The Little Bookshop on the Seine was a fun read--the perfect kind to take you away from the cold nights and gloomy days of a Midwest winter. Sarah Smith is a young bookshop owner in the charming town of Ashford. She's absolutely in love with books and reading, and spends all of her days and nights wrapped in her bookish life.
And that's the problem. Business has been slow, and she's a bit worried. She's been corresponding with Sophie, a bookshop owner in Paris. They've got a firm friendship, and one day Sophie calls Sarah with a proposition: they swap shops for six months. Sophie wants to escape a heartbreak, and Sarah needs some adventure.
Lickety-split, Sarah is arriving in Paris, and steps into the bookshop with all sorts of rose-colored ideas of what life will be like managing the bookshop for the next six months.
She's wrong. Really wrong. Sophie's bookshop, called Once Upon a Time, is a big tourist draw, and is constantly busy. It's in a decrepit old building that has plenty of issues, and has floors of books every which way. A staff that doesn't much care for Sarah's attempts at organization, and a heck of a lot of paperwork soon have Sarah exhausted, near tears, and wondering if she made a mistake.
To top all that off, her hunky boyfriend Ridge is playing phone tag with her as he travels around as a freelance journalist. Their love is pretty strong, but can it survive her living in Paris for six months, and him flying around the world? Sarah's so caught up in the bookshop she's not able to even see Paris.

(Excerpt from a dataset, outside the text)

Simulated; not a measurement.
{"formula": "RbMnCmWO6", "space_group": "P2_1", "property": "orbital make-up of the electronic states", "method": {"name": "r²SCAN+U (U = 1.7 eV on Mn and 3 eV on W), with Löwdin's projections of the states", "program": "our DFT code", "known_error": "In our tests on eleven compounds of Cr to Ni, VASP's U, which acts on other orbitals than our DFT code's, gave the d states 1 to 9 points more of the valence edge, in one made the lowest empty state another band's, and moved the d states' centre up by up to 0.4 eV and the anion's p down by up to 0.6 in the five where those were compared, while another choice of orbitals often changes a share by 10 to 60% of itself."}, "notes": ["Our DFT code projects the states on free atoms' orbitals, made orthogonal by Löwdin's method, and our own script averages over energy, so counts and shares are approximate.", "A shell's centre is the mean energy of the middle 80% of its filled states, over all its element's atoms, and its marks are the means around their 10% and 90% points. Its count includes its share of the bonds, so a formally empty shell has one too.", "What a shell has below the lowest energy that is counted, as in the 2s bands of N, O and F, is left out, so its count can be short.", "Energies are from the valence-band top, and states are counted down to −12 eV, or −17 for Rb 4p. A shell may have gaps between its marks, so its centre is a mean and needn't be a level. Weight in a distant band can pull a mark far out, and the centre too.", "The U lowers the filled states of the shell that it acts on and raises the empty ones, so these figures depend on its size.", "In reality the 5f states of Cm are much changed by spin–orbit coupling and by correlation, which are left out, so their figures are only a rough guide.", "The shares of the highest filled and the lowest empty state are means over any states that are degenerate with them. Those within 0.3 eV can differ, since a flatter band nearby can outweigh that state.", "The rest of the states lies in shells that aren't named, such as most elements' outer s, or in no orbital, as between the atoms. Most metals' empty p shells aren't projected on, so their neighbours' counts and shares take in part of that weight.", "The d shell of Cm is wide enough to take in part of the neighbours' states, so its weight in the filled states can be too high.", "These states are calculated without spin–orbit coupling, which would split Rb 4p and W 5d.", "The remaining notes are on the crystal's structure and ground state.", "Nearly all the compounds of Cm from which the hull is built are copies of like elements' compounds, so a missing competing phase is likelier than usual.", "In our tests on oxides, the gap in r²SCAN with a U missed measured ones by 0.5 eV on average, and was about as often too wide as too narrow.", "r²SCAN+U can choose the wrong magnetic order, or give one to a crystal that really has none."], "caution": "The crystal's structure or ground state is in some doubt; see the notes after the results.", "structure": {"cell": {"a": 5.477, "b": 5.578, "c": 9.382, "beta": 92.25}, "sites": [["Rb", "2a", 0.2342, 0, 0.0104], ["Mn", "2a", 0.255, 0.5082, 0.7052], ["Cm", "2a", 0.2627, 0.0478, 0.4999], ["W", "2a", 0.2269, 0.499, 0.2683], ["O", "2a", 0.053, 0.186, 0.7382], ["O", "2a", 0.0544, 0.2065, 0.2595], ["O", "2a", 0.1534, 0.4679, 0.4912], ["O", "2a", 0.2935, 0.5101, 0.0834], ["O", "2a", 0.4396, 0.7636, 0.335], ["O", "2a", 0.4881, 0.7918, 0.6639]], "relaxed_in": "r²SCAN+U (U = 1.7 eV on Mn and 3 eV on W)", "starting_structure": "a guess, made by putting other elements into another crystal's structure, with its cell estimated from like compounds, by learned potentials and a fit to DFT's volumes"}, "values": {"filled_shells": {"Rb 4p": {"electrons_per_atom": 6.0, "centre_eV": -10.46, "lower_mark_eV": -10.7, "upper_mark_eV": -10.1}, "Mn 3d": {"electrons_per_atom": 5.2, "centre_eV": -2.81, "lower_mark_eV": -5.2, "upper_mark_eV": -0.6}, "Cm 6d": {"electrons_per_atom": 1.2, "centre_eV": -4.12, "lower_mark_eV": -6.1, "upper_mark_eV": -1.9}, "Cm 5f": {"electrons_per_atom": 7.1, "centre_eV": -1.59, "lower_mark_eV": -3.0, "upper_mark_eV": -1.0}, "W 5d": {"electrons_per_atom": 3.0, "centre_eV": -5.46, "lower_mark_eV": -6.4, "upper_mark_eV": -3.7}, "O 2p": {"electrons_per_atom": 5.0, "centre_eV": -3.66, "lower_mark_eV": -5.9, "upper_mark_eV": -1.6}}, "shares_within_0.3_eV_of_the_valence_band_top_percent": {"Mn 3d": 49, "O 2p": 41, "W 5d": 4, "Cm 6d": 1, "the rest": 5}, "shares_within_0.3_eV_of_the_conduction_band_bottom_percent": {"W 5d": 57, "O 2p": 20, "Mn 3d": 5, "Cm 5f": 3, "Cm 6d": 3, "the rest": 12}, "shares_of_the_highest_filled_state_percent": {"Mn 3d": 48, "O 2p": 43, "W 5d": 3, "Cm 6d": 1, "Cm 5f": 1, "the rest": 4}, "shares_of_the_lowest_empty_state_percent": {"W 5d": 62, "O 2p": 14, "Mn 3d": 13, "Cm 6d": 5, "the rest": 6}, "other_spins_edge_below_the_valence_band_top_eV": 0.75, "other_spins_edge_above_the_conduction_band_bottom_eV": 0.12, "top_and_bottom_have_opposite_spins": true}, "ground_state": {"method": "r²SCAN+U", "program": "our DFT code", "energy_above_hull_meV_per_atom": 12, "magnetic_order": "ferrimagnetic", "kind_of_order_is_decided_in_this_method": false}, "notes_on_the_results": {"notes": ["The highest energy at which Rb 4p holds most of the states is −10.17 eV, and the next band begins 3.25 eV above that.", "The remaining notes are on the crystal's structure and ground state.", "The magnetic order is undecided, since the lowest states are too close to rank with confidence."]}, "run_times": {"this_property": ["Our DFT code, r²SCAN+U single point with density of states (20 atoms, 75 k-points, 600-point k-mesh for the density of states, spin-polarised): 3.3 min on 16 vCPUs (Intel Xeon)."]}}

Most of the book is about Sarah's hard adjustments to managing the bookshop and speaking up. Her relationship with Ridge is teetering, and she's heartbroken that the man she loves may be putting his career before their relationship. But, just as it seems all is falling apart, Sarah slowly begins to find her feet, make some hard business decisions, and find friendships that lead her to exploring and falling in love with Paris. And her relationship with Ridge? Well, she hasn't given up hope completely.
The cast of characters at the bookshop slowly became more fleshed out as the story moved along. I especially enjoyed her friendship with Oceane, a beautiful and sophisticated coworker, and Luis, the famous author who comes in every day to write upstairs in solitude.
It's a definite "take me away" kind of story. Sarah is a bit too wide-eyed at the beginning, and goes from someone who never flew on a plane to someone who's pretty darn comfortable wandering the streets of Paris on her own. She seems to find herself pretty darn quickly once she lands in Paris. All in all, it was a fun read with a few threads of romance to keep everything percolating along.
Only one thing really had me a bit perplexed: it seemed as though I was dropped in the middle of Sarah and Ridge's romance. I felt like I missed something, because they were already a couple when the book started. There is a first novel, but it looks like it's only available as an ebook in the U.S.
However! There was a bonus story at the end of this book that is all about the beginning of their love story. Aha! But darn it- it looks like this is only included in the paperback version of the novel, and not the hardcover.
I needed a romantic novel and this certainly fit the bill. I hope to read more of Rebecca Raisin's novels. Fans of Jenny Colgan will enjoy this one. Who can resist a bookstore in Paris? Not me!
Rating: 3/6 for an entertaining romantic novel about the magic of bookshops, Paris, love, and friendships both old and new. Sometimes adventure brings out the best part of you--so get going!
Available in hardcover, paperback, ebook and audio book.